Much of this research however has focused primarily on the impact on young children. This, the study argues, misses how America's economy has shifted away from manufacturing, leading both men and women to find themselves in need of a higher degree of education to keep up in the services economy.
There is a dearth of research on the impact of divorce on achievement of masters and professional degrees, which is why they are the primary focus of the new study. This lack of research is significant, as the number of individuals enrolled in masters and professional degrees rose 78 percent between 1985 and 2010, with the majority of that increase happening between 2008 and 2010.
To examine the relationship between divorce and higher-ed. achievement, the study's authors used data from the National Longitudinal Survey of Youth (NLSY), a study administered by the Bureau of Labor Statistics that has tracked a cohort of Americans since they were teenagers in 1997. Using the NLSY data, the study's authors found that 26.9 percent of children of divorce achieved at least a bachelor's degree, compared to 49.6 percent of children of continuously married parents. 12.2 percent of children of divorce were ever or currently enrolled in a graduate/professional degree program, compared to 19.6 percent of the children of the continuously married.
The study then considers the impact of divorce on post-secondary education after controlling for a number of relevant variables, namely the "gender and race of the youth and parents' education and income." Even with these controls, the odds that the child of divorced parents obtained at least a bachelor's degree were 44 percent lower than the children of an intact marriage, and 20 percent lower for having enrolled in a program for or obtained a professional degree.
One factor that might explain the disparity between continuously married and divorced parents is that continuously married parents have higher educational expectations for their children, at least according to the NLSY survey of parents. The study found that there was a high correlation between a parent's expectation of education and whether or not his or her child obtained a post-baccalaureate degree.

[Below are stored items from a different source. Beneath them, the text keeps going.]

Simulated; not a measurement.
{"formula": "CsAtO3", "space_group": "R3m", "property": "effective masses", "method": {"name": "r²SCAN without spin–orbit coupling or phonons, as the bare bands' conductivity masses, averaged over each edge's carriers at 300 K", "program": "The DFT code and BoltzTraP2 26.3.1", "known_error": "Without spin–orbit coupling, masses in compounds of Tl, Pb, Bi, Po or At can be far off, and in our tests on two lead chalcogenides were about four times the measured ones or more."}, "notes": ["A carrier's mass is the harmonic mean over directions.", "The distance to the next band is the least at one k-point, among the states within 0.1 eV of the edge.", "Spin–orbit coupling on its heavy atoms can change the masses markedly.", "Coordinates of k are in the reciprocal axes of the conventional cell.", "The remaining notes are on the crystal's structure and ground state.", "Nearly all the compounds of At from which the hull is built are copies of like elements' compounds, so a missing competing phase is likelier than usual.", "Spin–orbit coupling, left out unless a result names it, is strong in At. In our r²SCAN tests it raised four astatides' formation energies by 0.2 eV per At atom, lowered KAtF₄'s by as much, and narrowed the astatides' gaps by up to 0.9 eV.", "The gap in r²SCAN is typically 20 to 30% too narrow, by our tests.", "With spin–orbit coupling a gap in r²SCAN is usually too narrow, so it needn't be nearer the real one than the gap without."], "structure": {"cell": {"a": 6.51, "c": 7.967}, "sites": [["Cs", "3a", 0, 0, 0], ["At", "3a", 0, 0, 0.4853], ["O", "9b", 0.1488, 0.8512, 0.3625]], "relaxed_in": "r²SCAN", "starting_structure": "a guess, made by putting other elements into another crystal's structure, with its cell estimated from like compounds, by learned potentials and a fit to DFT's volumes"}, "values": {"electron_mass_mₑ": 0.5, "electron_masses_by_direction_mₑ": {"in the ab plane": 0.54, "along c": 0.44}, "electron_density_of_states_mass_mₑ": 0.83, "effective_density_of_conduction_states_at_300_K_per_cm3": 1.9e+19, "conduction_bottom_at": "zone-boundary point k = (0, 1, 0.5)", "distance_to_the_next_conduction_band_eV": 0.0, "hole_mass_mₑ": 0.73, "hole_masses_by_direction_mₑ": {"in the ab plane": 0.95, "along c": 0.5}, "hole_density_of_states_mass_mₑ": 0.71, "effective_density_of_valence_states_at_300_K_per_cm3": 1.5e+19, "valence_top_at": "zone-boundary point k = (0, 1, 0.5)", "distance_to_the_next_valence_band_eV": 0.46}, "ground_state": {"method": "r²SCAN", "program": "dft", "energy_above_hull_meV_per_atom": 0, "magnetic_order": "none"}, "notes_on_the_results": {"notes": ["Two bands meet at the conduction bottom, to within 5 meV."]}, "run_times": {"this_property": ["r²SCAN single point with band energies, 6 runs (5 atoms, 108 k-points): from 11 s (bands at 56 k-points) to 45 s (bands at 320 k-points) on 4 vCPUs (Intel Xeon), summing to 2.5 min.", "BoltzTraP2, band interpolation and Boltzmann transport (5 atoms, 3 bands, 455 irreducible k-points): 34 s on 4 vCPUs (AMD EPYC).", "Together these used 12 vCPU-minutes."]}}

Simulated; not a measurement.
{"material": "amorphous Sr₄₀Si₃₈Al₂₂ oxide", "family": "silicate, aluminate and oxynitride glasses", "design": {"Al": 22, "Mg": 0, "Sr": 40, "La": 0, "Y": 0, "Sc": 0, "Ta": 0, "Ti": 0, "nitrogen": 0}, "nominal_atomic_percent": {"Sr": 16.06, "Si": 15.26, "Al": 8.84, "O": 59.84}, "method": "A learned potential (a NEP fitted to r²SCAN) cooled 16 melts of about 400 atoms from 3580 K at 7 K/ps in LAMMPS. Anions were kept from pairing in the melts, and any percentage of N in the name is of the anions. The densities and neighbours are the potential's, at 300 K, over the 16 that stayed amorphous. The mean coordination counts the anions around a cation, which lie within 2.4 Å of Al, 2.1 Å of Si and 3.3 Å of Sr. The neighbours are counted in the same way. The rest are means over small cells, which the potential quenched faster. r²SCAN in the DFT code relaxed the atoms without spin, in a cell whose volume the potential had set, and HSE06 was run on the result. A gap lies between a cell's highest filled and lowest empty levels at Γ, so tail and defect states count. The formation energy is from the elements' crystals and O₂ and N₂ molecules, with no correction. The quench is many orders of magnitude faster than any real melt's, and the glass has no hydrogen or pores, so a deposited film may be denser or lighter. This composition may crystallise or unmix when it is really melted.", "check_against_measurements": {"summary": "This method's density was compared with 56 measurements on bulk silicate, aluminate and oxynitride glasses, of which 23 were new after the potential's last refit. It was 4% low on average and 11% low at worst, in the only glass with Ta, and a change between two glasses was off by 3.7% (root mean square). Only one glass had Ti, and every one with nitrogen also had Mg, Sr, Sc, Y or La. The number density is the same quantity over the known mean mass, so it has the same errors. No deposited film was compared, and nor was any gap, formation energy or coordination number.", "properties": {"density": {"bar": "met", "least_change_taken_as_resolved": "8%"}, "number density": {"bar": "met", "least_change_taken_as_resolved": "8%"}}}, "density_g_per_cm3": {"mean": 3.395, "standard_error": 0.006}, "atoms_per_nm3": {"mean": 67.451, "standard_error": 0.119}, "mean_coordination": {"mean": 5.188, "standard_error": 0.01}, "formation_energy_ev_per_atom": {"mean": -3.163, "standard_error": 0.005}, "r2scan_gap_ev": {"mean": 4.235, "standard_error": 0.101}, "hse06_gap_ev": {"mean": 5.291, "standard_error": 0.108}, "each_glass_density_g_per_cm3": [3.405, 3.389, 3.412, 3.365, 3.375, 3.354, 3.398, 3.376, 3.388, 3.426, 3.393, 3.415, 3.387, 3.374, 3.443, 3.423], "neighbours": {"Al": {"O": {"number": 4.051, "distance_angstrom": 1.77}}, "Si": {"O": {"number": 4.0, "distance_angstrom": 1.637}}, "Sr": {"O": {"number": 6.944, "distance_angstrom": 2.68}}}, "small_cells": {"asked": 6, "relaxed": 6, "with_hse06": 6, "whose_relaxation_ended_early": 0, "with_crystalline_order": 0}, "run_times": ["a learned potential's quench at 7 K/ps in LAMMPS, 4 melts to a run, 4 runs (398 to 401 atoms): 3,312 to 3,410 s each on 4 vCPUs (AMD EPYC).", "a learned potential's quench of 6 small cells in LAMMPS (82 atoms): 180 s on 4 vCPUs (AMD EPYC).", "r²SCAN relaxation, 6 runs (77 to 82 atoms): 24 to 38 s each on 16 vCPUs (AMD EPYC, Intel Xeon).", "r²SCAN single point, 6 runs (77 to 82 atoms): 7 to 12 s each on 16 vCPUs (AMD EPYC, Intel Xeon).", "HSE06 single point, 6 runs (77 to 82 atoms): 16 to 39 s each on 16 vCPUs (AMD EPYC, Intel Xeon)."]}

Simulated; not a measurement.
{"formula": "ErBiW2O9", "space_group": "Pnma", "property": "an insulator's band gap by Slater's half-occupation idea, a semilocal stand-in for GW", "method": {"name": "the DFT-1/2 method, starting from the crystal as relaxed in r²SCAN", "program": "VASP 6.6.1; Quantum ESPRESSO 7.5 for the free atoms' tabulated potentials", "run_in": "PBEsol-1/2", "in_general": "Ferreira, Marques and Teles's method (2008) adds to PBEsol the change in an atom's potential on losing half an electron, cut off to give the widest gap. It is self-consistent, without spin–orbit coupling. Against Tran and Blaha's measured gaps (2017), ours average 0.3 eV too wide for 32 semiconductors (at worst 1.0), and too narrow for five wide-gap oxides (0.5), seven wide-gap halides (1.0), and copper(I) oxide and halides (0.9). Quantum ESPRESSO's atomic code gives that change in the potential, and VASP the levels. Our own scripts trim the change, add it to the PAW data, choose the shells and radii, and find the band edges.", "caveats": ["Its base functional and its rule for d shells were kept here partly because the alternatives overshot measured gaps further, and this crystal may have been among those compared.", "Our PAW files hold the 4f electrons of Er in the core, as those of a trivalent ion, so its 4f moments and levels are left out unless a method treats that shell by name."]}, "values": {"band_gap_in_PBEsol-1/2_in_eV": 4.5, "excess_of_the_least_direct_gap_over_the_band_gap_in_PBEsol-1/2_in_eV": 0.02}, "structure": {"cell": {"a": 31.866, "b": 5.627, "c": 3.935}, "sites": [["Er", "4c", 0.1678, 0.25, 0.2371], ["Bi", "4c", 0.0277, 0.25, 0.7872], ["W", "4c", 0.2937, 0.25, 0.2957], ["W", "4c", 0.4199, 0.25, 0.7906], ["O", "4c", 0.2387, 0.25, 0.229], ["O", "4c", 0.2975, 0.25, 0.7482], ["O", "4c", 0.426, 0.25, 0.2453], ["O", "8d", 0.0292, 0.5213, 0.2383], ["O", "8d", 0.1141, 0.5012, 0.2366], ["O", "8d", 0.1788, 0.0283, 0.7326]], "relaxed_in": "r²SCAN", "starting_structure": "a calculated one from the Materials Project"}, "notes_on_the_results": {"notes": ["Band gap in PBEsol-1/2, by VASP, on the structure that r²SCAN gave: 4.50 eV, indirect, from the zone-boundary point k = (0, 0, 0.5) to a point near k = (0, 0, 0.41). At their nearest, the two edges' k-points lie 0.14 Å⁻¹ apart. The least direct gap is 4.52 eV, at a point near k = (0, 0, 0.45). Here k is in the reciprocal axes of the conventional cell.", "In plain PBEsol, the valence top's projection on the atoms' orbitals is 86% O p and 10% Bi s. Bi 6s held at least a quarter of the top at a later stage, once another shell had been corrected. Half an electron was taken from each of O 2p and Bi 6s.", "The radii were scanned on a coarser k-mesh, where plain PBEsol gives a gap of 2.87 eV. Each shell was scanned with the other kept shells corrected. With O 2p's potential cut off at 1.09, 1.28 and 1.49 Å, the gap is 4.01, 4.40 and 4.36 eV, against 2.60 without it, so 1.36 Å was taken, at the peak of a curve through those. With Bi 6s's potential cut off at 2.06, 2.41 and 2.82 Å, the gap is 4.49, 4.52 and 4.50 eV, against 3.81 without it, so 2.44 Å was taken, at the peak of a curve through those.", "With the correction, the projection is 98% O p at the valence top, and 53% Bi p, 24% W d and 11% O s at the conduction bottom. Spin–orbit coupling, which is left out, would lower a bottom of Bi p and narrow the gap.", "Band gap in r²SCAN itself, by our DFT code in the ground state: 3.27 eV, indirect, from a point near k = (0, 0.4, 0.5) to Γ."]}, "run_times": {"this_calculation": ["VASP, PBEsol-1/2 ground state and band-edge search, with the coarser runs that choose the correction (52 atoms, 20 k-points): 6.1 h on 16 vCPUs (AMD EPYC)."]}}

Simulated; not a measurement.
{"formula": "Rb2Pt2RhS4", "space_group": "Fmmm", "property": "band gap", "method": {"name": "HSE06, without phonons or spin–orbit coupling", "program": "dft", "known_error": "In our one test on a magnet of a 4d or 5d metal HSE06's gap was about 2 eV wider than the measured one, and in 44 magnetic insulators of 3d metals it missed by 0.7 eV on average."}, "notes": ["Whether the gap is direct is judged in the zone of the magnetic cell, which is 4 times as large as the crystal's primitive cell and folds its bands.", "HSE06 with spin–orbit coupling isn't set up here for magnets.", "Spin–orbit coupling, which is left out, may change this gap.", "An atomic sphere holds only a third to three quarters of a 4d or 5d ion's spin.", "The remaining notes are on the crystal's structure and ground state.", "The magnetic orders were compared without spin–orbit coupling, which is strong on Rh, and can change which is lowest.", "r²SCAN+rVV10 can give a metal moments that are too large, or that the real one lacks, and can choose the wrong order."], "caution": "Some of these results are doubtful; see the notes after them.", "structure": {"cell": {"a": 6.455, "b": 10.123, "c": 13.299}, "sites": [["Rb", "8i", 0, 0, 0.3415], ["Pt", "8e", 0.25, 0.25, 0], ["Rh", "4a", 0, 0, 0], ["S", "16m", 0, 0.175, 0.1152]], "relaxed_in": "r²SCAN+rVV10", "starting_structure": "a calculated one from the Open Quantum Materials Database"}, "values": {"band_gap_eV": 0.71, "gap_type": "indirect", "least_direct_gap_eV": 1.15, "band_gap_with_spin_orbit_eV": null, "sizes_of_the_largest_moments_within_atomic_spheres_μB": {"Rh": 0.68}}, "ground_state": {"method": "r²SCAN+rVV10", "program": "dft", "energy_above_hull_meV_per_atom": 52, "band_gap_eV": 0.0, "band_gap_with_spin_orbit_eV": 0.0, "magnetic_order": "antiferromagnetic", "kind_of_order_is_decided_in_this_method": false}, "notes_on_the_results": {"notes": ["HSE06 can hold up moments and open a false gap in a compound of a 4d or 5d metal that is really a metal, as many ruthenates and molybdates are.", "The structure was relaxed as a metal's, since r²SCAN+rVV10 leaves it no gap.", "The remaining notes are on the crystal's structure and ground state.", "The magnetic order is undecided, since the lowest states are too close to rank with confidence.", "In its magnetic order, a distortion strains the crystal by up to 0.5% and shifts atoms by up to 0.08 Å, which is averaged out in the structure that is given."]}, "run_times": {"this_property": ["HSE06 single point with band energies, 4 runs (36 atoms, 6 k-points, spin-polarised): from 72 s to 2.9 min (both of those: bands at 7 k-points) on 32 vCPUs (AMD EPYC), summing to 7.6 min.", "PBEsol+U single point, 2 runs (36 atoms, 4 k-points, spin-polarised): 14 to 15 s each on 4 vCPUs (AMD EPYC).", "PBEsol+U search for the lowest filling of the orbitals (36 atoms, 4 k-points, spin-polarised, light settings): 1.7 min on 4 vCPUs (AMD EPYC).", "Together these used 4.2 vCPU-hours."]}}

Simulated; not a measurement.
{"formula": "HfCuGe2", "space_group": "P4/nmm", "property": "orbital make-up of the electronic states", "method": {"name": "r²SCAN, with Löwdin's projections of the states", "program": "our DFT code", "known_error": "In our tests on 61 crystals, our DFT code and VASP agreed within 0.05 eV on a centre and 1 point on a share nine times in ten, but another choice of orbitals often changes a share by 10 to 60% of itself, and typically moves a centre by 0.1 eV, or by 0.3 for an early metal's d and 0.7 for a metal's p."}, "notes": ["Our DFT code projects the states on free atoms' orbitals, made orthogonal by Löwdin's method, and our own script averages over energy, so counts and shares are approximate.", "A shell's centre is the mean energy of the middle 80% of its filled states, over all its element's atoms, and its marks are the means around their 10% and 90% points. Its count includes its share of the bonds, so a formally empty shell has one too.", "Energies are from the Fermi level, and states are counted down to −12 eV, or −17 for Hf 5d, Ge 4s and Ge 4p. A shell may have gaps between its marks, so its centre is a mean and needn't be a level. Weight in a distant band can pull a mark far out, and the centre too.", "Densities of states are of both spins, and are converged to about 5%, except beside narrow peaks and in dips. Those at the Fermi level are averaged over about 0.1 eV, so beside a steep edge they take in its tail.", "The rest of the states lies in shells that aren't named, such as most elements' outer s, or in no orbital, as between the atoms. Most metals' empty p shells aren't projected on, so their neighbours' counts and shares take in part of that weight.", "These states are calculated without spin–orbit coupling, which would split Hf 5d."], "values": {"filled_shells": {"Hf 5d": {"electrons_per_atom": 3.3, "centre_eV": -2.6, "lower_mark_eV": -7.8, "upper_mark_eV": -0.4}, "Cu 3d": {"electrons_per_atom": 9.7, "centre_eV": -3.41, "lower_mark_eV": -4.6, "upper_mark_eV": -2.1}, "Ge 4s": {"electrons_per_atom": 1.4, "centre_eV": -8.83, "lower_mark_eV": -11.4, "upper_mark_eV": -3.7}, "Ge 4p": {"electrons_per_atom": 2.9, "centre_eV": -3.35, "lower_mark_eV": -7.5, "upper_mark_eV": -0.9}}, "states_at_the_fermi_level_per_eV_per_atom": 0.36, "mean_states_per_eV_per_atom_in_ranges_from_the_fermi_level": {"−1.5 to 0 eV": 0.51, "−0.3 to 0 eV": 0.44, "0 to 0.3 eV": 0.27, "0 to 1.5 eV": 0.21}, "shares_at_the_fermi_level_percent": {"Hf 5d": 47, "Ge 4p": 34, "Cu 3d": 9, "Ge 4s": 3, "the rest": 7}, "states_at_the_fermi_level_per_eV_per_atom_of_its_element": {"Hf 5d": 0.68, "Cu 3d": 0.13, "Ge 4s": 0.019, "Ge 4p": 0.25}}, "structure": {"origin_choice": 2, "cell": {"a": 3.766, "c": 9.101}, "sites": [["Hf", "2c", 0.25, 0.25, 0.2627], ["Cu", "2a", 0.75, 0.25, 0], ["Ge", "2b", 0.75, 0.25, 0.5], ["Ge", "2c", 0.25, 0.25, 0.8256]], "relaxed_in": "r²SCAN", "starting_structure": "a calculated one from the Materials Project"}, "ground_state": {"method": "r²SCAN", "program": "our DFT code", "energy_above_hull_meV_per_atom": 0, "magnetic_order": "none"}, "notes_on_the_results": {"notes": ["Within 1.5 eV of the Fermi level the density of states, per eV and atom and averaged over about 0.1 eV, is highest (0.73) at the lower end of that range. Within 1.5 eV of the Fermi level it is lowest (0.14) at +1.15 eV."]}, "run_times": {"this_property": ["Our DFT code, r²SCAN single point with density of states (8 atoms, 400 k-points, 2,312-point k-mesh for the density of states): 18 s on 16 vCPUs (AMD EPYC)."]}}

However, it also found that there was a strong similarity between the expectations of divorced and separated parents, in turn suggesting that the mere expectation of higher educational achievement does not explain why the children of divorce do worse.
Having controlled for expectations and a number of measures of human capital, the authors conclude that "an examination of our bivariate and multivariate results provides strong support for our first hypothesis that young adults with divorced parents have lower postbaccalaurate [sic] educational attainment than young adults with continuously married parents … the disparity was greater at the bachelor's degree level than that of a postbaccalaureate degree."
The study's results contribute to a voluminous literature on the negative effects of divorce on educational outcomes.
Children of divorced parents have lower math and reading scores, lower GPAs, and engage less in school. They also engage in fewer extracurricular activities and are less likely to complete high school as compared against their peers with married parents. Assuming they do graduate, children of divorce do worse on measures of college success, "even if the parent's relationship ended many years prior."
At the same time, it makes the important point that the impact of divorce cannot necessarily be reduced to measures of wealth or social capital (where social capital is proxied by educational expectations).
"More work is needed to theorize and model explanations beyond human and social capital for understanding postbaccalaureate success," the authors note.